The basic Claus process for sub-stoichiometric combustion of hydrogen sulfide (H2S) to elemental sulfur follows the following reactions:

H2S  + 1 ½ O2 → SO2  +  H2O

2 H2S  +  SO2  → 2 H2O  +  3 S1

3 H2S  +  1 ½ O2  → 3 H2O  +  3 S

Figure 12 shows a typical process flow scheme of a 2-stage straight-through3 Claus sulfur recovery unit (SRU). Acid gas from the acid gas removal (AGR) process, along with overhead gases from sour water stripping and a small amount of recycle from the tail gas treating unit (not shown), are burned in the Claus furnace with sufficient air or oxygen to produce an overall gas mixture with the desired 2 to 1 stoichiometric ratio of H2S to sulfur dioxide (SO2) for conversion to sulfur and water. A substantial amount of sulfur (about 2/3 of the total sulfur recovered) is thermally formed directly in the furnace by the above reactions. As the hot furnace exhaust is cooled in the waste heat boiler (WHB), the gaseous sulfur is condensed and removed from the gases. Removal of the sulfur from the right sides of the reactions provides driving force for further conversion in the downstream catalytic reactor stages, which occur at increasingly lower temperatures, also favoring more complete conversion to sulfur. The gases are reheated and enter the first catalytic reactor, where about 75% conversion of the remaining gases takes place, followed by cooling, sulfur condensation and removal. Another stage or two follow to recover about 98% of the total sulfur. Reaction heat produced in the burner is recovered in the integrated WHB by generating medium pressure steam, used in both reheating for catalytic stages and outside use.
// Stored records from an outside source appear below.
First-principles data

| Crystal | Space group | Case | Theory | Remark | Result |
|---|---|---|---|---|---|
| V5Tl | Cmmm | - | HSE06 | - | mean density of states in a window of roughly ±0.4 eV centred on EF 0.520 states/eV per atom |
| Nb2Pt9Al | P4/mmm | Zn(Pt) (site 3 of 4), 1 out of 18 | r2SCAN+D3(BJ) | - | mean density of states in a window of roughly ±0.4 eV centred on EF 0.712 states/eV per atom |
| ZrPt2Se4Te2 | P3m1 | neutral V(Zr), calculated in a cell of 36 atoms | HSE06+D3(BJ) | - | mean density of states in a window of roughly ±0.4 eV centred on EF 0.137 states/eV per atom |
| Ta3Mo5 | Im-3m | - | SOGGA | - | mean density of states in a window of roughly ±0.4 eV centred on EF 0.550 states/eV per atom |
| ordered Sr0.25Ca0.75Ag | Pmm2 | neutral V(Ag) (next to 2 Ag, 5 Ca and 2 Sr), calculated in a cell of 32 atoms | HSE06 | - | mean density of states in a window of roughly ±0.4 eV centred on EF 0.488 states/eV per atom |
| CaRhZn2 | Cmcm | - | HSE06 | - | mean density of states in a window of roughly ±0.4 eV centred on EF 0.354 states/eV per atom |
| tetragonal yttrium dicarbide | I4/mmm | Cl(C), 1 out of 16 | HSE06 | - | mean density of states in a window of roughly ±0.4 eV centred on EF 0.203 states/eV per atom |
| Y5Ir2Sb | I4/mcm | La(Y) (3-fold site), doped with 5% lanthanum | HSE06 | - | mean density of states in a window of roughly ±0.4 eV centred on EF 0.668 states/eV per atom |
| La5As4S | Fmmm | Al(As) (site 1 of 2), 1 out of 12 | HSE06 | - | mean density of states in a window of roughly ±0.4 eV centred on EF 0.223 states/eV per atom |
| ordered PtS0.6SeTe0.4 | P3m1 | Bi(Se) (site 5 of 5), doped with 20% bismuth | HSE06+D3(BJ) | - | mean density of states in a window of roughly ±0.4 eV centred on EF 0.178 states/eV per atom |
| Ti3Co4Ni2Al3 | P4mm | - | r2SCAN | doubtful | mean density of states in a window of roughly ±0.4 eV centred on EF 0.604 states/eV per atom; degree of spin polarisation around EF 14.34 %; largest on-site spin moment 1.439 μB |
| Fe2SnBiO6 | R3 | Co substituting for Fe (3-fold site), 1 in 8 | PBEsol | not the ground state | mean density of states in a window of roughly ±0.4 eV centred on EF 0.538 states/eV per atom; degree of spin polarisation around EF -87.50 %; net magnetic moment of the simulation cell (spin only) 35 μB; largest on-site spin moment 3.678 μB |
| Y3Zn4Al7 | P-1 | - | PBEsol | - | mean density of states in a window of roughly ±0.4 eV centred on EF 0.363 states/eV per atom |
| AgInSn | P2/m | neutral In(Sn), calculated in a cell of 24 atoms | optB88-vdW | - | mean density of states in a window of roughly ±0.4 eV centred on EF 0.377 states/eV per atom |
| TaRhCo2 | P4/mmm | Ni(Rh), doped with 25% nickel | PBEsol | doubtful: the average over energy may be far from the value at the Fermi level itself, and can even change the other way | mean density of states in a window of roughly ±0.4 eV centred on EF 0.938 states/eV per atom |
| FePt4Ni3 | I4/mmm | neutral Pt(Fe), calculated in a cell of 32 atoms | WC | - | mean density of states in a window of roughly ±0.4 eV centred on EF 1.246 states/eV per atom; degree of spin polarisation around EF -35.45 %; net magnetic moment of the simulation cell (spin only) 23.76 μB; largest on-site spin moment 3.212 μB |
| TaNbMoMn | F-43m | neutral V(Mn), calculated in a cell of 32 atoms | r2SCAN | - | mean density of states in a window of roughly ±0.4 eV centred on EF 0.734 states/eV per atom |
| UV2O6 | P-31m | Nb(V), doped with 25% niobium | MVS | doubtful | mean density of states in a window of roughly ±0.4 eV centred on EF 0.726 states/eV per atom; degree of spin polarisation around EF 24.26 %; net magnetic moment of the simulation cell (spin only) 0.862 μB; largest on-site spin moment 1.592 μB |
| Zr2CrIr2CuAl2 | P-4m2 | - | PBEsol | - | mean density of states in a window of roughly ±0.4 eV centred on EF 0.503 states/eV per atom; degree of spin polarisation around EF -35.00 %; largest on-site spin moment 1.779 μB |
| Mo3VS6Se2 | Cm | - | LDA | - | mean density of states in a window of roughly ±0.4 eV centred on EF 0.353 states/eV per atom |
| G-phase Ti6Ni7Al16 | - | neutral Ni(Ti), calculated in a cell of 29 atoms | LDA | - | mean density of states in a window of roughly ±0.4 eV centred on EF 0.525 states/eV per atom |
| Y3IrPtAgIn3 | P3 | - | HSE06 | - | mean density of states in a window of roughly ±0.4 eV centred on EF 0.450 states/eV per atom |
| scandium monoxide | P6_3/mmc | Cl(O), 1 out of 18 | MS-B86bl | - | mean density of states in a window of roughly ±0.4 eV centred on EF 0.335 states/eV per atom |
| HfZrMnFe | F-43m | neutral Zr(Hf), calculated in a cell of 32 atoms | rMS-RPBEl | - | mean density of states in a window of roughly ±0.4 eV centred on EF 0.846 states/eV per atom; net magnetic moment of the simulation cell (spin only) 0.000 μB; largest on-site spin moment 0.000 μB |
| AgTeCl3F3 | Fmm2 | - | r2SCAN | - | mean density of states in a window of roughly ±0.4 eV centred on EF 0.169 states/eV per atom |
| AuBi | P6_3/mmc | - | vdW-DF-cx | - | mean density of states in a window of roughly ±0.4 eV centred on EF 0.407 states/eV per atom |
| HfTiMoCo | F-43m | Ru(Co), 1 out of 8 | r2SCAN | - | mean density of states in a window of roughly ±0.4 eV centred on EF 0.907 states/eV per atom |
| IrRhZnGa | F-43m | - | r2SCAN+SOC | - | mean density of states in a window of roughly ±0.4 eV centred on EF 0.268 states/eV per atom |
| ordered Hf0.5Ti0.5NiCuIn | P-4m2 | - | PBEsol | - | mean density of states in a window of roughly ±0.4 eV centred on EF 0.483 states/eV per atom |
| TiRhCu2 | P4/mmm | neutral Rh(Ti), calculated in a cell of 32 atoms | WC | - | mean density of states in a window of roughly ±0.4 eV centred on EF 0.840 states/eV per atom |
| ordered NbMnRuAl0.5Ga0.5 | P-4m2 | - | r2SCAN | - | mean density of states in a window of roughly ±0.4 eV centred on EF 0.638 states/eV per atom; degree of spin polarisation around EF -90.22 %; largest on-site spin moment 1.262 μB |
| La4PTe3 | C2/m | - | r2SCAN | - | mean density of states in a window of roughly ±0.4 eV centred on EF 0.530 states/eV per atom |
- orthorhombic ordered Hg<sub>0.5</sub>Cd<sub>0.5</sub>Te in Pnma, at 300 kelvin: r2SCAN+rVV10 frequency below which heat is carried (50%) 19 cm-1, frequency below which heat is carried (90%) 47 cm-1
- K2Sc2SnS6 in C2/m, at 600 K: r2SCAN+rVV10 frequency below which heat is carried (50%) 51 cm-1, frequency below which heat is carried (90%) 222 cm-1
- Pd3(AsO4)2 in P-1, at 600 K: DFT-r2SCAN frequency below which heat is carried (50%) 50 cm-1, frequency below which heat is carried (90%) 140 cm-1
- orthorhombic AgMnPdO<sub>4</sub> in Imma, at 600 kelvin: r2SCAN+U frequency below which heat is carried (50%) 61 cm-1, frequency below which heat is carried (90%) 316 cm-1
- tetragonal Cs<sub>2</sub>V<sub>4</sub>O<sub>9</sub> in P4<sub>2</sub>/m, at 300 kelvin: r2SCAN+U frequency below which heat is carried (50%) 72 cm-1, frequency below which heat is carried (90%) 494 cm-1
- BaLa2IrO6(O2) in P2/m, at 600 K: DFT-r2SCAN frequency below which heat is carried (50%) 60 cm-1, frequency below which heat is carried (90%) 320 cm-1
- tetragonal Ca<sub>3</sub>Mn<sub>2</sub>Ge<sub>3</sub>O<sub>12</sub> garnet, at 600 kelvin: r2SCAN+U frequency below which heat is carried (50%) 53 cm-1, frequency below which heat is carried (90%) 200 cm-1
- La2W2O9 in P-1, at 300 K: DFT-r2SCAN frequency below which heat is carried (50%) 51 cm-1, frequency below which heat is carried (90%) 290 cm-1
- Ca3Se2S in P-3m1, at 300 K: r2SCAN+rVV10 frequency below which heat is carried (50%) 80 cm-1, frequency below which heat is carried (90%) 157 cm-1
- orthorhombic scandium vanadate in Cmcm, at 600 kelvin: DFT-r2SCAN frequency below which heat is carried (50%) 88 cm-1, frequency below which heat is carried (90%) 318 cm-1
- TbMoO4F in P2_1/c, no. 14, at 300 K: DFT-r2SCAN frequency below which heat is carried (50%) 44 cm-1, frequency below which heat is carried (90%) 214 cm-1
- rhombohedral PbBi<sub>6</sub>Te<sub>10</sub> in R-3m, at 300 kelvin: r2SCAN+rVV10 frequency below which heat is carried (50%) 30 cm-1, frequency below which heat is carried (90%) 84 cm-1
- orthorhombic Ba<sub>2</sub>LuInSe<sub>5</sub> in Cmc2<sub>1</sub>, at 300 kelvin: r2SCAN+rVV10 frequency below which heat is carried (50%) 34 cm-1, frequency below which heat is carried (90%) 89 cm-1
- monoclinic BaMg<sub>3</sub>(P<sub>2</sub>O<sub>7</sub>)<sub>2</sub> in P2<sub>1</sub>/c, at 300 kelvin: DFT-r2SCAN frequency below which heat is carried (50%) 56 cm-1, frequency below which heat is carried (90%) 207 cm-1
- melilite-type Ba<sub>2</sub>MnSi<sub>2</sub>O<sub>7</sub>, at 300 kelvin: r2SCAN+U frequency below which heat is carried (50%) 42 cm-1, frequency below which heat is carried (90%) 153 cm-1
- rhombohedral Ni<sub>2</sub>FeSbO<sub>6</sub> in R3, at 300 kelvin: r2SCAN+U frequency below which heat is carried (50%) 74 cm-1, frequency below which heat is carried (90%) 176 cm-1
- rhombohedral AlGeS in R-3m, at 600 kelvin: r2SCAN+rVV10 frequency below which heat is carried (50%) 68 cm-1, frequency below which heat is carried (90%) 175 cm-1
- tetragonal Rb<sub>2</sub>ScSi<sub>4</sub>O<sub>10</sub>F in I4/m, at 600 kelvin: DFT-r2SCAN frequency below which heat is carried (50%) 131 cm-1, frequency below which heat is carried (90%) 469 cm-1
- Na4Al3Si3O12Cl in P-43n, at 300 K: DFT-r2SCAN frequency below which heat is carried (50%) 45 cm-1, frequency below which heat is carried (90%) 145 cm-1
- monoclinic KNdGeS<sub>4</sub> in P2<sub>1</sub>, at 600 kelvin: r2SCAN+rVV10 frequency below which heat is carried (50%) 32 cm-1, frequency below which heat is carried (90%) 141 cm-1
- CaZn7O8 in P3m1, at 300 K: DFT-r2SCAN frequency below which heat is carried (50%) 64 cm-1, frequency below which heat is carried (90%) 154 cm-1
- monoclinic Sr<sub>2</sub>TaN<sub>3</sub> in C2/c, at 300 kelvin: DFT-r2SCAN frequency below which heat is carried (50%) 47 cm-1, frequency below which heat is carried (90%) 168 cm-1
- rhombohedral scandium chloride in R-3, at 300 kelvin: r2SCAN+rVV10 frequency below which heat is carried (50%) 47 cm-1, frequency below which heat is carried (90%) 124 cm-1
- monoclinic BaSr<sub>5</sub>S<sub>6</sub> in C2/m, at 300 kelvin: r2SCAN+rVV10 frequency below which heat is carried (50%) 48 cm-1, frequency below which heat is carried (90%) 128 cm-1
When tetragonal CaSn2ZnO4 (No. 107) ((001)-plane biaxial strain: -2%) is calculated with PBE+D3(BJ), the mean in-plane stress σ∥ (positive = tensile) is -2.688 GPa.
We ran GGA-PBEsol on monoclinic InGa2AlO6 (No. 8) ((001)-plane biaxial strain: +1.6%, cell clamped out of plane) (remark: doubtful) and found that its direction-averaged hole mass mh (harmonic mean) is 1.820 m0.
Measurements on SnSe (Fm-3m) find a volume of 27.27 Å³/atom (diffraction). We ran r2SCAN+SOC on rock-salt SnSe and found that its V/N is 27 A^3/atom.
When SiCO4 (P21) is calculated with GGA-PBEsol, the shortest O–neighbor distance in the first coordination shell is 1.370 angstrom and the maximum first-shell O–neighbour separation r_max is 1.633 angstrom.
We ran PET-OMat-S (machine-learned potential) on trigonal Cd2SSe (No. 156) (remark: without LO-TO splitting) and found that its highest phonon wavenumber at q = 0 (without LO–TO splitting) is 247 1/cm.
When orthorhombic HfSn3O8 (No. 65) is calculated with GGA-PBE, the electron effective mass is 0.26 m0.
When orthorhombic NbTa3 (No. 65) is calculated with DFT-LDA, the density of states within about 0.2 eV of the Fermi energy is 1.476 states/eV per atom and the mean carrier speed at the Fermi energy is 4.443 10⁵ m/s.
We ran r2SCAN+rVV10 on HfSSe (R3m) and found that its C33 is 35.70 GPa, its C44 is 6.99 GPa and its Hill-averaged Poisson ratio is 0.272.
When glaserite K3NaS2O8 ((10-10)-plane biaxial strain: -1.2%) is calculated with PBE0@PBE, the computed E_gap is 8.3 eV.
When trigonal TaSi2CGe2 (No. 156) is calculated with PET-OMAD-S (machine-learned potential), the formation enthalpy is 0.3 eV atom⁻¹.
When Pb2HfTiO6 (I4/m) (-0.75% biaxial strain in the (001) plane) is calculated with GGA-PBE, the ΔE vs. the undeformed cell is 1.388 meV/atom and the mean in-plane stress σ∥ (positive = tensile) is -2.060 GPa.
We ran GGA-PBE on orthorhombic Fe4O5 (No. 63) (remark: doubtful: it includes the strain energy of another functional's geometry) and found that its formation enthalpy is -1.1 eV atom⁻¹.
We ran GGA-PBEsol on an ultrathin sheet of Bi2InSbTe6 and found that its electron effective mass is 0.24 m0.
When LaNbO4 (I41/a) (+3% shear strain between [110] and [001]) is calculated with GGA-PBE, the avg. NN distance rNN is 1.978 angstrom, the shortest Nb–neighbor distance in the first coordination shell is 1.873 angstrom and the maximum first-shell Nb–neighbour separation r_max is 1.877 angstrom.
When tetragonal AgCo2Ni (No. 139) is calculated with SevenNet-l3i5 (machine-learned potential), the V/N is 13 A^3/atom.
We ran r²SCAN on Ge3Sn (P21/m) and found that its formation enthalpy is 0.1 eV atom⁻¹.
We ran DFT-LDA on tetragonal ZnSbAsO (No. 129) (pressurized to 3 GPa) and found that its density of states within about 0.2 eV of the Fermi energy is 0.098 states/eV per atom.
We ran SCAN on trigonal K3Cl2Br (No. 164) ((0001)-plane biaxial strain: -2%) and found that its direction-averaged hole mass mh (harmonic mean) is 1.465 m0.
When hexagonal Co4PtGe (No. 187) is calculated with DFT-LDA, the magnetic moment per atom is 0.8 μB per atom.
When orthorhombic Fe2Co (No. 69) is calculated with GGA-PBEsol, the lattice constant a is 2.789 angstrom, the b lattice parameter is 3.967 angstrom, the c-axis lattice parameter is 11.87 angstrom, the density ρ is 8.627 g/cm³, the avg. NN distance rNN is 2.413 angstrom and the shortest Co–neighbor distance in the first coordination shell is 2.413 angstrom.
When monoclinic HfSnSi2O8 (No. 6) ((001)-plane biaxial strain: +3%) is calculated with r²SCAN, the direction-averaged hole mass mh (harmonic mean) is 1.784 m0.
We ran GGA-PBEsol on monoclinic Ga4N2PAs (No. 6) and found that its density of states within about 0.2 eV of the Fermi energy is 0.112 states/eV per atom.
When orthorhombic Ti3TaAl8 (No. 44) is calculated with EAM (force field), the arithmetic mean of the Voigt and Reuss shear moduli is 17.69 GPa, the E_VRH is 48.54 GPa, the Hill-averaged Poisson ratio is 0.372, the longitudinal sound velocity vl (polycrystalline) is 4.450 km s⁻¹, the polycrystalline shear wave velocity is 2.009 km s⁻¹ and the Debye temperature from elastic wave velocities is 262.0 K.
We ran GGA-PBE on FeNiCdZn (Pmm2) (+2.4% biaxial strain in the (001) plane, other dimensions held) and found that its avg. NN distance rNN is 2.654 angstrom, its shortest Ni–neighbor distance in the first coordination shell is 2.567 angstrom and its maximum first-shell Ni–neighbour separation r_max is 2.988 angstrom.
We ran PBE+D3(BJ) on PbSi4C7 (P-6) (-1.5% uniaxial strain along [1-100]) and found that its mean strain normal to the load axis is 0.315 %.
We ran GGA-PBE on an ultrathin sheet of ZrSnSe3Te (remark: doubtful) and found that its density of states within about 0.2 eV of the Fermi energy is 0.175 states/eV per atom.
We ran GGA-PBE on hexagonal SrRh3Co3As4 (No. 187) and found that its V/N is 15 A^3/atom.
When trigonal ScGaN2 (No. 156) (pressurized to 5 GPa) is calculated with GGA-PBEsol, the bulk modulus K is 175 GPa.
We ran PET-OMat-S (machine-learned potential) on rhombohedral Zr2Nb2CrC5 (No. 166) and found that its formation enthalpy is -0.5 eV atom⁻¹.
We ran GGA-PBEsol on trigonal Li2SrSiO4 (No. 152) (+1.12% shear, axes [11-20] and [1-100]) and found that its avg. NN distance rNN is 1.833 angstrom, its shortest O–neighbor distance in the first coordination shell is 1.648 angstrom and its maximum first-shell O–neighbour separation r_max is 1.656 angstrom.
We ran HSE on monoclinic Ba4Y2ScGaSe10 (No. 8) and found that its computed E_gap is 2.0 eV.
When an ultrathin sheet of SnVS4 is calculated with GGA-PBEsol, the magnetic moment per atom is 0.1 μB per atom.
Computed values

formula & symmetry & case & method & remark & result & measured \\
\hline
K2Tl3InCl6 & C2 & - & r2SCAN+SOC & - & ΔH$_f$ -1.44 eV atom⁻¹ & - \\
GaAlB$_2$N$_4$ & Amm2 & - & OFR2 & - & electron band mass 0.47 mₑ & - \\
TiRuAl$_5$ & P4/mmm & - & HSE & - & DOS within ~0.2 eV of E$_F$ 0.296 states/eV per atom & - \\
Ga3AlN2P2 & Cm & - & r²SCAN & - & electron band mass 0.17 mₑ & - \\
ZnGa$_4$P$_4$S & R3m & - & DFT-LDA & doubtful: it includes the strain energy of another functional's geometry & ΔH$_f$ -0.51 eV atom⁻¹ & - \\
Al$_6$N$_5$As & P31m & - & r²SCAN & - & volumetric mass density 3.567 g/cm³; mean nearest-neighbor separation 1.937 Å; a 5.637 Å; lattice parameter c 5.191 Å; mean radius of the first coordination shell around the aluminum site 1.922 Å & - \\
GePtO4 & I41md & - & GGA-PBEsol & without LO-TO splitting & ω$_{max}$(Γ) 818 cm-1 & - \\
KIrS$_2$ & R3m & - & evGW0@PBEsol & - & calculated minimum direct band gap 2.110 eV & - \\
ReNiPdSe$_6$ & P312 & keeping the MnNiPdSe$_6$ lattice & rVV10 & without LO-TO splitting & ω$_{max}$(Γ) 225 cm-1 & - \\
aluminium antimonide (AlSb) & P4$_2$/mnm & -1.5% [110] uniaxial strain & r²SCAN & - & strain energy 1.113 meV per atom; σ (uniaxial, tension positive) -0.752 GPa & - \\
nickelous oxide (NiO) & P4$_2$/mmc & - & HISS & - & cell volume per atom 9.6 Å^3/atom & NiO (Fm-3m): volume = 9.08 Å³/atom (diffraction) \\
Nb$_4$Ta$_3$TiSi$_4$ & C2/m & - & r2SCAN+SOC & - & ΔH$_f$ -0.54 eV atom⁻¹ & - \\
CsKSb$_2$SSe$_3$ & P1 & ε$_{biax}$ = -2.25% in the (001) plane, all other strains zero & r2SCAN+D3(BJ)-ATM & - & average high-frequency dielectric constant 5.322; directionally averaged long-wavelength refractive index 2.307 & - \\
SrIrGe$_2$ & R$\bar{3}$m & (0001)-plane biaxial strain: +2.25% & r²SCAN & without LO-TO splitting & ω$_{max}$(Γ) 180 cm-1 & - \\
HfPtSe$_3$Te & P3m1 & ε$_{biax}$ = +1.5% in the (0001) plane, all other strains zero & HSE06+D3(BJ) & - & calculated band gap 0.00 eV & - \\
LaLu$_2$Cu & P4mm & - & optPBE-vdW & - & DOS within ~0.4 eV of E$_F$ 1.319 states/eV per atom & - \\
zinc-blende ZnS & - & -2% [001] uniaxial strain & GGA-PBEsol & - & strain energy 1.556 meV per atom; σ (uniaxial, tension positive) -1.103 GPa & - \\
Y2Cu2Sn & Cmmm & - & r²SCAN & - & cell volume per atom 21.2 Å^3/atom & - \\
TaNi$_2$ & Immm & - & GGA-PBEsol & - & calculated band gap 0.00 eV & - \\
HfMoGe & Pnma & +0.5% biaxial strain in the (010) plane & HISS & - & DOS within ~0.4 eV of E$_F$ 0.300 states/eV per atom; strain energy 0.728 meV per atom; average in-plane stress (tensile positive) 1.443 GPa & - \\
magnesite (magnesium carbonate) & R$\bar{3}$c & P = 5 GPa & r²SCAN & - & cell volume per atom 8.9 Å^3/atom & MgCO3 (R-3c) at ambient pressure: volume = 9.30 Å³/atom (diffraction) \\
Mn$_5$Ge & Cmmm & - & PET-OMat-S (machine-learned potential) & - & ΔH$_f$ -0.09 eV atom⁻¹ & - \\
HfTaB$_4$ & P6/mmm & - & r²SCAN & - & product of resistivity and electron mean free path along the c direction 9.760 10⁻¹⁶ Ω m² & - \\
CoNiCu & Imm2 & - & r²SCAN & - & calculated band gap 0.00 eV & - \\
K$_2$InH$_5$ & P4/mmm & - & PBEsol+D3(BJ) & - & electron band mass 0.39 mₑ & - \\
KF$_2$ & R$\bar{3}$m & - & DFT-LDA & - & cell volume per atom 18.7 Å^3/atom & - \\
Ga$_2$Al$_2$N$_3$As & P3m1 & (0001)-plane biaxial strain: +2% & PET-MAD-S 1.6 (machine-learned potential) & - & lowest Γ-point phonon frequency excluding acoustic modes (imaginary reported as negative) 81.73 cm-1 & - \\
Li$_3$SbSe$_3$S & Cm & - & HSE & - & a 8.308 Å; lattice parameter b 8.337 Å; lattice parameter c 6.980 Å; volumetric mass density 3.501 g/cm³; mean nearest-neighbor separation 2.436 Å; angle between the a and c axes of the conventional cell 126.1 degrees & - \\
Ti$_4$Co$_7$Ni & P2/m & P = 20 GPa & optB86b-vdW & - & DOS within ~0.4 eV of E$_F$ 1.273 states/eV per atom & - \\
MnCu2Ga & Fm-3m & - & PET-OMat-S (machine-learned potential) & - & ΔH$_f$ -0.05 eV atom⁻¹ & - \\
C$_3$Si$_7$ & Imm2 & - & GGA-PBEsol & - & DOS within ~0.2 eV of E$_F$ 0.167 states/eV per atom & - \\
CuAgIn$_2$Se$_2$Te$_2$ & P1 & - & BEEF-vdW & without LO-TO splitting & ω$_{max}$(Γ) 182 cm-1 & - \\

Sulfur products are cooled and condensed, generating low pressure steam. Condensed sulfur product is stored in an underground molten sulfur pit, where it is later pumped to truck loading for shipment. Claus tail gas from the last stage sulfur condenser is sent to a tail gas treatment unit to remove unconverted H2S, SO2, and carbonyl sulfide (COS) before disposal.

Figure 1: A Typical Claus Process Block Flow Diagram
Figure 1: A Typical Claus Process Block Flow Diagram
References/Further Reading
  • Gasification (2003)
    by Christopher Higman and Maarten van der Burgt, Elsevier Publishing

1. In practice various allotropic forms of sulfur are involved including primarily S2, S6 and S8. Accurately predicting the formation, behavior and distribution of sulfur in the Claus process stages requires attention to the thermodynamics of all allotropes.
2. Originally from Weiss, M.-M., "Selection of the acid gas removal process for IGCC applications", Paper presented at IChemE Conference "Gasification Technology in Practice", Milan; reproduced in Christopher Higman and Maarten van der Burgt, Gasification, 1st edition, Elsevier Science (2003).
3. A split flow arrangement is also possible in which a significant fraction of the acid gas feed bypasses the furnace and goes directly to the first catalytic stage; selection of flow arrangement depends on multiple factors including concentration of H2S in the feed gas, hydrocarbon content of the acid gas, whether air or oxygen is used to fire the furnace, and preheating of air and acid gas feed streams. A detailed discussion of these complexities is beyond the scope of this discussion; for further information the reader is referred to Chapter 8 "Sulfur Recovery Processes" in Gas Purification, Arthur L. Kohl and Richard Nielsen, Gulf Professional Publishing (1997).